The suggestion that the British went around massacring civilians, much less clergymen, is simply a despicable lie. Yes, the London papers described the colonial revolt as a "Presbyterian Uprising" and yes, Congregationalist ministers in New England played a pivotal role in fomenting the American revolt especially in the critical years of 1774-1776. I have a two volume set in my library entitled Political Sermons of the Founding Era, 1730-1805 that points to the important contributions made to American political thought by American clergymen before, during and after the Revolution just as the clergy played a pivotal role in the English Revolution of the mid-seventeenth century.

As Dr. Ellis Sandoz, a political scientist formerly at Louisiana State University, writes in the preface, "the early political culture of the American republic was deeply influenced by the religious consciousness of the New England preachers."  He adds, "indeed, it was often through the political sermon—the 'pulpit of the American Revolution'—that the political rhetoric of the period was formed, refined, and transmitted."

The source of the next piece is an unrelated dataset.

DFT results

When AlGa₄Ir (No. 140) is calculated with HSE06, the D(E) averaged from about 0.4 eV below to about 0.4 eV above E_F is 0.276 states/eV per atom, the Hill shear modulus is 41.82 GPa, the Young's modulus (Voigt–Reuss–Hill average) is 111.4 GPa, the stiffness matrix element C11 is 173.3 GPa, the stiffness matrix element C12 is 51.47 GPa and the stiffness matrix element C13 is 75.58 GPa. When Ni substituting for Pd (9-fold site) in CaPd4Al6 (P-6m2) (1 in 12) is calculated with r2SCAN, the D(E) averaged from about 0.4 eV below to about 0.4 eV above E_F is 0.327 states/eV per atom. When As₂La₄PSb (No. 65) is calculated with BLYP, the D(E) averaged from about 0.4 eV below to about 0.4 eV above E_F is 0.167 states/eV per atom. When S₂Sb₅Se₅ (No. 12) is calculated with PBEsol, the D(E) averaged from about 0.4 eV below to about 0.4 eV above E_F is 0.302 states/eV per atom, the Hill shear modulus is 10.68 GPa, the Young's modulus (Voigt–Reuss–Hill average) is 29.19 GPa, the Hill-averaged Poisson ratio is 0.367, the longitudinal wave speed c_L in a polycrystal is 2.977 km/s and the polycrystalline shear wave velocity is 1.366 km/s. When a neutral Mg vacancy (V_Mg) (next to 4 Ag and 4 Mg) in AgLaMg₂ (No. 216) (64-atom cell) is calculated with r2SCAN, the D(E) averaged from about 0.4 eV below to about 0.4 eV above E_F is 0.610 states/eV per atom. When Mn substituting for Rh (Mn_Rh) in Co₇Rh (No. 225) (1 in 4) is calculated with r2SCAN, the D(E) averaged from about 0.4 eV below to about 0.4 eV above E_F is 0.729 states/eV per atom and the spin polarization P close to the Fermi level is -62.77 %. When a neutral Sn-on-Ca antisite defect (Sn_Ca) in Ca₂CoSn₈ (No. 123) (33-atom cell) is calculated with vdW-DF3-opt1, the D(E) averaged from about 0.4 eV below to about 0.4 eV above E_F is 0.462 states/eV per atom. We ran rSCAN on Si substituting for P (Si_P) in GaInPSb (No. 156) (11.1% Si) and found that its D(E) averaged from about 0.4 eV below to about 0.4 eV above E_F is 0.130 states/eV per atom. We ran optB88-vdW on V2PdAgS4 (P-3m1) and found that its D(E) averaged from about 0.4 eV below to about 0.4 eV above E_F is 0.443 states/eV per atom. We ran optB88-vdW on Sc2BiS (R-3m) and found that its D(E) averaged from about 0.4 eV below to about 0.4 eV above E_F is 0.546 states/eV per atom. When Ag substituting for Rh (Ag_Rh) in Al₄RhSi₂Sr (No. 123) (25% Ag) is calculated with r2SCAN, the D(E) averaged from about 0.4 eV below to about 0.4 eV above E_F is 0.228 states/eV per atom. When Cu substituting for Au (Cu_Au) in AuO₂Pd (No. 194) (1 in 8) is calculated with PBEsol, the D(E) averaged from about 0.4 eV below to about 0.4 eV above E_F is 0.584 states/eV per atom. When a neutral Sn vacancy (V_Sn) (5-fold site) in BiRh₄Sn₃Sr₂ (No. 115) (30-atom cell) is calculated with r2SCAN+SOC, the D(E) averaged from about 0.4 eV below to about 0.4 eV above E_F is 0.525 states/eV per atom. When AgIn (No. 51) is calculated with HSE03, the D(E) averaged from about 0.4 eV below to about 0.4 eV above E_F is 0.262 states/eV per atom and the ΔH_mix from the P63/mmc end members Ag and In is -30.05 meV atom⁻¹. When Fe substituting for Si in Cr3Si (Pm-3n) (25% Fe) is calculated with HISS, the D(E) averaged from about 0.4 eV below to about 0.4 eV above E_F is 0.349 states/eV per atom, the spin polarization P close to the Fermi level is 12.27 %, the total spin magnetic moment of the cell is 6.384 μ_B and the maximum local spin moment is 3.160 μ_B. We ran r2SCAN on D03 Fe₃Ge and found that its D(E) averaged from about 0.4 eV below to about 0.4 eV above E_F is 0.724 states/eV per atom, its spin polarization P close to the Fermi level is -43.94 % and its maximum local spin moment is 2.599 μ_B. When Fe3Ge (Pm-3m) is measured, the ordered moment is 2.2 μB (for Fe, magnetization and Mossbauer spectroscopy). When CFeY (No. 131) is calculated with HISS, the D(E) averaged from about 0.4 eV below to about 0.4 eV above E_F is 0.217 states/eV per atom, the spin polarization P close to the Fermi level is 20.94 % and the maximum local spin moment is 2.743 μ_B. We ran OFR2 on Cu substituting for Pd (Cu_Pd) (next to 3 Co and 9 Pd) in Co₂NiPd (No. 156) (12.5% Cu) (remark: doubtful: the average over energy may be far from the value at the Fermi level itself, and can even change the other way) and found that its D(E) averaged from about 0.4 eV below to about 0.4 eV above E_F is 1.025 states/eV per atom. When Cd substituting for Al (Cd_Al) in cubic Laves phase Al₂Sc (1 in 16) is calculated with r2SCAN, the D(E) averaged from about 0.4 eV below to about 0.4 eV above E_F is 0.544 states/eV per atom. We ran HSE06 on Sr2YCu3O6 (P4/mmm) and found that its D(E) averaged from about 0.4 eV below to about 0.4 eV above E_F is 0.104 states/eV per atom. We ran r2SCAN on a neutral Pd-on-Nb antisite in Nb2Pd9Zn (P4/mmm) (24-atom cell) (remark: doubtful: the average over energy may be far from the value at the Fermi level itself, and can even change the other way) and found that its D(E) averaged from about 0.4 eV below to about 0.4 eV above E_F is 0.606 states/eV per atom. We ran rVV10 on a neutral Se vacancy (V_Se) (site 1 of 3) in HfSe₃TaTe (No. 156) (24-atom cell) and found that its D(E) averaged from about 0.4 eV below to about 0.4 eV above E_F is 0.557 states/eV per atom. We ran PBEsol on a neutral Nb-on-Hf antisite defect (Nb_Hf) in HfMo₂N₄Nb (No. 156) (32-atom cell) and found that its D(E) averaged from about 0.4 eV below to about 0.4 eV above E_F is 0.472 states/eV per atom. We ran PBEsol on Bi substituting for Ru (Bi_Ru) in RuSn₂ (No. 140) (25% Bi) and found that its D(E) averaged from about 0.4 eV below to about 0.4 eV above E_F is 0.466 states/eV per atom. We ran PBEsol on a neutral B vacancy (V_B) in B₄FeTa (No. 191) (24-atom cell) and found that its D(E) averaged from about 0.4 eV below to about 0.4 eV above E_F is 0.451 states/eV per atom. We ran r2SCAN on a neutral Fe-on-Hf antisite defect (Fe_Hf) (next to 12 Fe, 3 Ga and 1 Hf) in Fe₈GaHf₃ (No. 8) (36-atom cell) and found that its D(E) averaged from about 0.4 eV below to about 0.4 eV above E_F is 0.604 states/eV per atom, its spin polarization P close to the Fermi level is -23.30 %, its total spin magnetic moment of the cell is 50.88 μ_B and its maximum local spin moment is 3.025 μ_B. We ran HSE06 on Ba₂CuO₄ (No. 139) and found that its D(E) averaged from about 0.4 eV below to about 0.4 eV above E_F is 0.151 states/eV per atom. When C15 Co₂La is calculated with WC (remark: doubtful: a missing or small moment may come from starting with too little spin, or none), the D(E) averaged from about 0.4 eV below to about 0.4 eV above E_F is 1.778 states/eV per atom and the maximum local spin moment is 0.000 μ_B. We ran BEEF-vdW on Si substituting for As (Si_As) (next to 4 Al) in Al₃As₂GaN₂ (No. 156) (1 in 8) and found that its D(E) averaged from about 0.4 eV below to about 0.4 eV above E_F is 0.146 states/eV per atom. We ran r2SCAN on Co substituting for Ge (Co_Ge) in GaGeMn (No. 129) (1 in 8) and found that its D(E) averaged from about 0.4 eV below to about 0.4 eV above E_F is 0.418 states/eV per atom, its spin polarization P close to the Fermi level is -15.18 %, its total spin magnetic moment of the cell is 27.21 μ_B and its maximum local spin moment is 3.518 μ_B. We ran LDA on Al₂NiRu₂ (No. 83) and found that its D(E) averaged from about 0.4 eV below to about 0.4 eV above E_F is 0.682 states/eV per atom. We ran PBEsol on Zr substituting for W (Zr_W) (site 3 of 3) in C₃N₄Nb₄W₃ (No. 156) (16.7% Zr) and found that its D(E) averaged from about 0.4 eV below to about 0.4 eV above E_F is 0.258 states/eV per atom.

Jonathan Mayhew, D.D., the Congregationalist preacher at the Old West Church in Boston from 1747 until his death in 1766 is credited for the phrase "no taxation without representation" during his vigorous opposition to the Stamp Act of 1765. His fifty-five page sermon in 1750 commemorating the centennial of the execution of Charles I entitled A discourse concerning the unlimited submission and non-resistance to the high powers  (pdf) is one of the most influential political essays on the nature of civil liberties in American history and considered by historians as the key political treatise written in colonial America. In the sermon, Mayhew explored the idea that Christians were obliged to suffer under an oppressive ruler, as some Anglicans argued. Mayhew asserted that resistance to a tyrant was a "glorious" Christian duty. In offering moral sanction for political and military resistance, Mayhew anticipated the position that many ministers took during the conflict with Britain. But Mayhew's key point rested on the ancient freedoms of the pagan pre-Christian Britons.

The English constitution is originally and essentially free. The character which J. Caesar and Tacitus both give of the ancient Britons so long ago, is, That they were extremely jealous of their liberties, as well as a people of a martial spirit. Nor have there been wanting frequent instances and proofs of the same glorious spirit (in both respects) remaining in their posterity ever since,--in the struggles they have made for liberty, both against foreign and domestic tyrants.--Their kings hold their title to the throne solely by grant of parliament; i.e. in other words, by the voluntary consent of the people.

No historian is going to dispute the view that clergymen played a role in the Independence movement but Glenn Beck is suggesting that clergy were the driving force. Nothing could be further from the historical record. John Witherspoon, a Presbyterian, was the only active clergyman among the 56 signers of the Declaration of Independence. It's true that Presbyterian and Congregationalist ministers, and hence their congregations, were largely for independence. However, it also true that many Quakers, who don't have ministers but rather believe that anyone may be called to pastoral ministry, and most Anglicans remained loyal to the Crown. Ministers of the Church of England were bound by oath to support the King and the Quakers were pacifists. It bears reminding that only a third of colonials were for independence, a third opposed and a third indifferent or neutral. Regionally at the start of the war, New England was the one most for independence and the South the most loyal to the Crown.